Thinking on Paper

The back of the card band around a new Leuchtturm1917 notebook.

Above is the back of the card band wrapped around a new Leuchtturm1917 A5 ruled notebook in mint green. As well as the band, the book encloses a leaflet with some information about the Leuchtturm range; a sheet with half a dozen stickers on it for “labelling the title and spine of your […] book when you want to archive it” and “a “thank you very much for purchasing” card. I’ve been using Leuchtturm notebooks for the last decade and end up getting a new one every year or so. I like the quality of the paper & the binding; and I appreciate the high page-count; I’m less keen, however, on the narrow ruling they use.

One application where ISO-216 strikes me as unsatisfactory is that of notebook sizes.
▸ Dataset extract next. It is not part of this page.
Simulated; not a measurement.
{"formula": "Ra3TiO5", "space_group": "I4/mcm", "property": "band gap", "method": {"name": "HSE06, without phonons or spin–orbit coupling, but for the values that name the coupling", "program": "dft"}, "notes": ["The change that spin–orbit coupling makes to the gap is from HSE06 made self-consistent with it.", "Coordinates of k are in the reciprocal axes of the conventional cell.", "The remaining notes are on the crystal's structure and ground state.", "Nearly all the compounds of Ra from which the hull is built are copies of like elements' compounds, so a missing competing phase is likelier than usual."], "values": {"band_gap_eV": 4.16, "gap_type": "indirect, but nearly direct", "valence_top_at": "Γ", "conduction_bottom_at": "zone-boundary point k = (0, 0, 1)", "least_direct_gap_eV": 4.18, "least_direct_gap_at": "zone-boundary point k = (0, 0, 1)", "band_gap_with_spin_orbit_eV": 4.06, "least_direct_gap_with_spin_orbit_eV": 4.09}, "structure": {"cell": {"a": 7.548, "c": 12.074}, "sites": [["Ra", "4a", 0, 0, 0.25], ["Ra", "8h", 0.1813, 0.6813, 0], ["Ti", "4b", 0, 0.5, 0.25], ["O", "4c", 0, 0, 0], ["O", "16l", 0.1357, 0.6357, 0.3409]], "relaxed_in": "r²SCAN", "starting_structure": "a guess, made by putting other elements into another crystal's structure, with its cell estimated from like compounds, by learned potentials and a fit to DFT's volumes"}, "ground_state": {"method": "r²SCAN", "program": "dft", "energy_above_hull_meV_per_atom": 0, "band_gap_eV": 3.23, "band_gap_with_spin_orbit_eV": 3.14, "magnetic_order": "none"}, "notes_on_the_results": {"on_the_method": {"known_error": "In our tests on 35 oxides of early transition metals to which it gave over 4 eV, HSE06's gap was always wider than the measured one, mostly an edge of absorption, by 1.0 eV on average."}}, "run_times": {"this_property": ["HSE06 single point with band energies (18 atoms, 16 k-points, bands at 1 k-point): 14 s on 32 vCPUs (Intel Xeon).", "HSE06 single point (18 atoms, 16 k-points): 15 s on 16 vCPUs (Intel Xeon).", "HSE06+SOC single point (18 atoms, 16 k-points): 22 min on 32 vCPUs (Intel Xeon).", "Together these used 12 vCPU-hours."]}}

I find A4 unwieldy for use around the home; while A5, though not a bad size, is smaller than I prefer. Leuchtturm of course offer an intermediate range in B5 size which I should try – so far I haven’t, as these are less widely-available in the UK than their A4 and A5 lines. The old British Quarto sizes are ideal for me, and I’ve had some luck obtaining thick, wider-ruled vintage 7” x 9" books, though there one is at the mercy of what may or may not turn up on eBay every once in a long while. I’ve tried Stamford notebooks which are lovely, if expensive. They do a ‘Crown Quarto’ size which is just right for me. Their ruling, moreover, is wider and more to my liking than Leuchtturm’s. Their page-counts, on the other hand, are less generous. If Stamford offered a double-thickness ruled Crown Quarto book I’d gladly pay a premium for it.

When I’m working I prefer the extra room afforded by an A4 notebook. The Collins Ideal 6448 A4 book has been my choice for that purpose in recent years. It has good-enough quality paper, wide ruling and a generous 384 pages. It takes me nearly a year to fill one. It’s true (to an extent) for me that “writing by hand is thinking on paper”. Making handwritten notes has worked as an aide-mémoire since my school days. And I’ve scribbled my way to the solution of many a workplace puzzle. In my case, the benefits of writing by hand tend to be short-to-medium term – as a sort of extension of my thought-space. Trying to search back through my work notebooks for older information is often an unfruitful exercise in frustration: in such cases the searchability of electronic text wins out almost every time.